One mole of a monatomic ideal gas begins in a state with P = 1.00 atm and T = 303 K. It is expanded reversibly and adiabatically until the volume has increased by a factor of 2.42; then it is expanded irreversibly and isothermally into a vacuum until the volume has been increased by a factor of 2.42 again; then it is heated reversibly at constant volume to 453 K. Finally, it is compressed reversibly and isothermally until a final state with P = 1.00 atm and T = 453 K is reached. Calculate ΔSsys for this process. (Hint: There are two ways to solve this problem — an easy way and a hard way.)
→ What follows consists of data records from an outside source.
Simulation summary

Experiment gives unstrained CdO (rock salt, Fm-3m) a smallest direct gap of 2.3 eV. hybrid DFT (HSE06) gives rock-salt cadmium oxide (-2.25% (110) biaxial strain, out-of-plane dimension fixed) a computed smallest direct gap of 2.502 eV, an energy relative to the unstrained cell of 14.29 meV/atom and a mean in-plane stress, positive in tension of -8.233 GPa. HSEsol predicts that ordered BaSn0.5Ge0.5 in Amm2, no. 38 has a volume of 35 Å³/atom. HISS gives Cu9Pd2Li in P-3m1, no. 164 a volume of 13 Å³/atom. DFT-PBEsol gives Si2SO3 in C2, no. 5 a shear modulus (Hill average) of 28.58 GPa, a Young's modulus (Hill average) of 64.39 GPa, a highest zone-centre vibration of the computed cell of 1048 cm⁻¹, an energy of mixing from SiS2 and SiO2 in the I-42d structure of 62.65 meV/atom, a Poisson's ratio (Hill average) of 0.126 and a longitudinal speed of sound in a polycrystal of 5.436 km/s.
When a sulfur–sulfur defect pair (S_O–S_O) in m-HfO2 is calculated with HSE06 (remark: a level of S_O–S_O may be missing), the net spin moment (charge +4) is 0 μB, the net spin moment (charge +2) is 0 μB, the net spin moment (charge 0) is 0 μB and the net spin moment (charge -1) is 1 μB.
When an oxygen–gallium defect pair (O_i–Ga_Al) in alpha-Al2O3 is calculated with HSE06, the net spin moment (charge +1) is 1 μB, the net spin moment (charge 0) is 0 μB and the net spin moment (charge -2) is 0 μB.
When a magnesium–indium defect pair (Mg_Ga–In_Ga) in wurtzite GaN (space group P6_3mc, #186) is calculated with HSE06, the net spin moment (charge -1) is 0 μB.
We ran HSE06 on a silicon–aluminum defect pair (Si_Hf–Al_Zr) in ordered Hf0.5Zr0.5O2 (space group Pc, #7) (ordered arrangement of the alloy atoms) (remark: the host may rearrange around Al_Zr–Si_Hf(+1)) and found that its net spin moment (charge +1) is 2 μB.
We ran HSE06 on P on Si's site in 4H-SiC (space group P63mc) and found that its net spin moment (charge +1) is 0 μB.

X2-Sc2SiO5 [C2/c] by r2SCAN => D_calc 3.51 g cm⁻³, formation energy with respect to competing phases 15 meV atom⁻¹, cohesive energy Ec 6.92 eV per atom; vs lab value: density = 3.52 g/cm³ (monoclinic C2/c, single crystal)
Te3Se [C2/m], (001) surface by r2SCAN+rVV10 => E_vac − EF 4.92 eV
Ga7LiSr2 [C222] by r2SCAN => shear modulus G 38 GPa, elastic modulus 92 GPa
Al [Fm-3m], (110)-oriented surface by r2SCAN => surface energy per unit area 1.14 J m⁻²; vs lab value: Al (fcc, Fm-3m): mean surface energy = 1.169 J/m² (polycrystal, ultrasonic measurement)
Zr3O [R-3c], temperature: 1200 by PET-MAD, by classical dynamics at 300 K => linear thermal expansion coefficient at room temperature from molecular dynamics with a universal interatomic potential 8.9 ppm/K
Cd7Hg8NiO16 [C2/m] by HSE06 => net spin moment 0.06 Bohr magnetons per atom
As2CaCuY [P6_3mc] by r2SCAN => calculated bandgap 0.00 eV
SbSe2 [C2/m] by HSE06 => calculated direct gap Eg^dir 1.74 eV
Ge15O48Sr16V [Fm-3m] by r2SCANh => calculated bandgap 1.43 eV
Mo3S4 [R-3], (10-11) surface by r2SCAN => E_vac − EF 5.26 eV
sanmartinite (O4WZn) by r2SCAN => calculated bandgap 3.29 eV
CHf4O [P2_1/c] by r2SCAN => r2SCAN full-QHA average linear CTE at room temperature 6.9 ppm/K, absolute ratio of negative- to positive-Grüneisen mode contributions to thermal expansion at room temperature, calculated with r²SCAN 0.00 %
Computed values

PET-OMAD-S (machine-learned potential) run on AgCuCl2 [P3m1], at 4 GPa finished: cell volume per atom = 19.3 Å³ per atom
GLLB-SC run on rutile HfO₂ [P4₂/mnm], at 12 GPa finished: computed E_g (direct) = 7.090 eV; vs experiment: HfO2 (phase not stated) at ambient pressure: smallest direct gap = 5.9 eV
PET-OMat-S (machine-learned potential) run on Ge₅S₄Se [I4/mmm] (remark: without LO-TO splitting) finished: top zone-centre optical mode = 232 cm-1
PET-OMAD-S (machine-learned potential) run on Ti₂ZrHfO₈ [Pm], +2% [001] uniaxial strain, lateral dimensions fixed finished: strain energy = 3.110 meV atom⁻¹, uniaxial normal stress (compression negative) = 2.664 GPa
Calculated properties

cesium rubidium gold bromide (CsRb₂Au₃Br₆) in C2/m
functional: HSE06
theoretical band gap: 4.46 eV

wurtzite silicon carbide, under uniaxial strain of +1% in the [112̄0] direction
functional: SOGGA11-X
theoretical band gap: 5.06 eV
lab value: unstrained SiC (2H, P63mc): band gap 3.3 eV (indirect)

intermetallic Zn₃AgCu₂ in P4/mmm
functional: SG4
theoretical band gap: 0.00 eV

ZnIn2SnN4 in I-42m
functional: PBEsol
theoretical band gap: 0.00 eV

1.) Reversible adiabatic expansion: ΔS1 = 0.000 J K-1
2.) Irreversible isothermal expansion: ΔS2 = 7.35 J K-1
3.) Reversible heating at constant V: ΔS3 = ?
4.) Reversible isothermal compression: ΔS4 = ?
Overall process: ΔS = 8.36 J K-1
I need help with steps three and four...The first part is 0 because it's adiabatic, the second part i used nR(ln(V2/V1), and the total i used the monatomic constant 5/2(8.315)(ln(T2/T1)) because there's 0 net pressure change...I'm not sure what to do for parts 3 and 4, i keep getting them wrong. Thanks!